Welcome to the MySQL monitor.  Commands end with ; or \g.
Your MySQL connection id is 1
Server version: 5.5.36 Source distribution

Copyright (c) 2000, 2013, Oracle and/or its affiliates. All rights reserved.

Oracle is a registered trademark of Oracle Corporation and/or its
affiliates. Other names may be trademarks of their respective
owners.

Type 'help;' or '\h' for help. Type '\c' to clear the current input statement.

mysql 5.5 > CREATE DATABASE xy;
Query OK, 1 row affected (0.02 sec)

mysql 5.5 > USE xy;
Database changed
mysql 5.5 > set tmp_table_size=1024;
Query OK, 0 rows affected (0.00 sec)

mysql 5.5 > create table tb(id int auto_increment primary key, v varchar(32))engine=myisam charset=gbk;
Query OK, 0 rows affected (0.13 sec)

mysql 5.5 > insert into tb(v) values("aaa");
Query OK, 1 row affected (0.00 sec)

mysql 5.5 > insert into tb(v) (select v from tb);
Query OK, 1 row affected (0.02 sec)
Records: 1  Duplicates: 0  Warnings: 0

mysql 5.5 > insert into tb(v) (select v from tb);
Query OK, 2 rows affected (0.00 sec)
Records: 2  Duplicates: 0  Warnings: 0

mysql 5.5 > insert into tb(v) (select v from tb);
Query OK, 4 rows affected (0.00 sec)
Records: 4  Duplicates: 0  Warnings: 0

mysql 5.5 > insert into tb(v) (select v from tb);
Query OK, 8 rows affected (0.00 sec)
Records: 8  Duplicates: 0  Warnings: 0

mysql 5.5 > insert into tb(v) (select v from tb);
Query OK, 16 rows affected (0.00 sec)
Records: 16  Duplicates: 0  Warnings: 0

mysql 5.5 > insert into tb(v) (select v from tb);
Query OK, 32 rows affected (0.09 sec)
Records: 32  Duplicates: 0  Warnings: 0

mysql 5.5 >
mysql 5.5 > update tb set v=concat(v, id);
Query OK, 64 rows affected (0.00 sec)
Rows matched: 64  Changed: 64  Warnings: 0

mysql 5.5 > select count(distinct case when id<=64 then id end) from tb;
+----------------------------------------------+
| count(distinct case when id<=64 then id end) |
+----------------------------------------------+
|                                           64 |
+----------------------------------------------+
1 row in set (0.00 sec)

mysql 5.5 > select count(distinct case when id<=63 then id end) from tb;
+----------------------------------------------+
| count(distinct case when id<=63 then id end) |
+----------------------------------------------+
|                                            0 |
+----------------------------------------------+
1 row in set (0.00 sec)

mysql 5.5 >
[28 Nov 2013 13:29] Guilhem Bichot
Hello. Coincidence: I have been working on this issue two weeks ago (http://bugs.mysql.com/bug.php?id=68749 ); the patch I made is under review currently. If it is accepted, I'll add your testcase to it.

☆ ☆ ☆ ☆

BRIEF 1: In the MySQL thread above, what count does the query with the condition "id<=63" return?
BRIEF 2: Explain in one sentence why Guilhem Bichot speaks of a coincidence at the end of the MySQL thread.

DATA SECTION:
☆ ☆ ☆ ☆

Simulation summary

Within r²SCAN+rVV10, a top Zn atom (originally bonded to 4 F and 1 O) carrying 1 TMEDA (TMEDA = tetramethylethylenediamine) on fluorinated ZnO(101̄0) in the wurtzite structure, 11.9×10¹⁴ F/cm² (1.34 nm² surface cell) (remark: a state may be metastable; the surface is metastable, as it has a lower form) is found to have a Bader atomic charge of Zn of 1.32 e, a total net charge on the ligands (Bader) of 0.32 e, a distance the Zn atom is displaced outwards of 1.42 Å, a shortest bond distance from the Zn atom to the surface of 1.98 Å and a number of surface bonds retained by the Zn atom of 3. A top Zn atom (originally bonded to 4 Cl) carrying 1 NMe2 (the surface has 1 Cl fewer) on δ-ZnCl₂(100) surface (1.82 nm² surface cell) was studied in r²SCAN+rVV10, where its Bader atomic charge of Zn equals 1.18 e, its total net charge on the ligands (Bader) equals -0.43 e, its distance the Zn atom is displaced outwards equals 0.00 Å, its shortest bond distance from the Zn atom to the surface equals 2.28 Å and its number of surface bonds retained by the Zn atom equals 3.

☆ ☆ ☆ ☆

RESPONSE BOX 1: It returns a count of 0.

RESPONSE BOX 2: Bichot had already been working on the same issue two weeks earlier and had made a patch, which was under review at the time of the comment.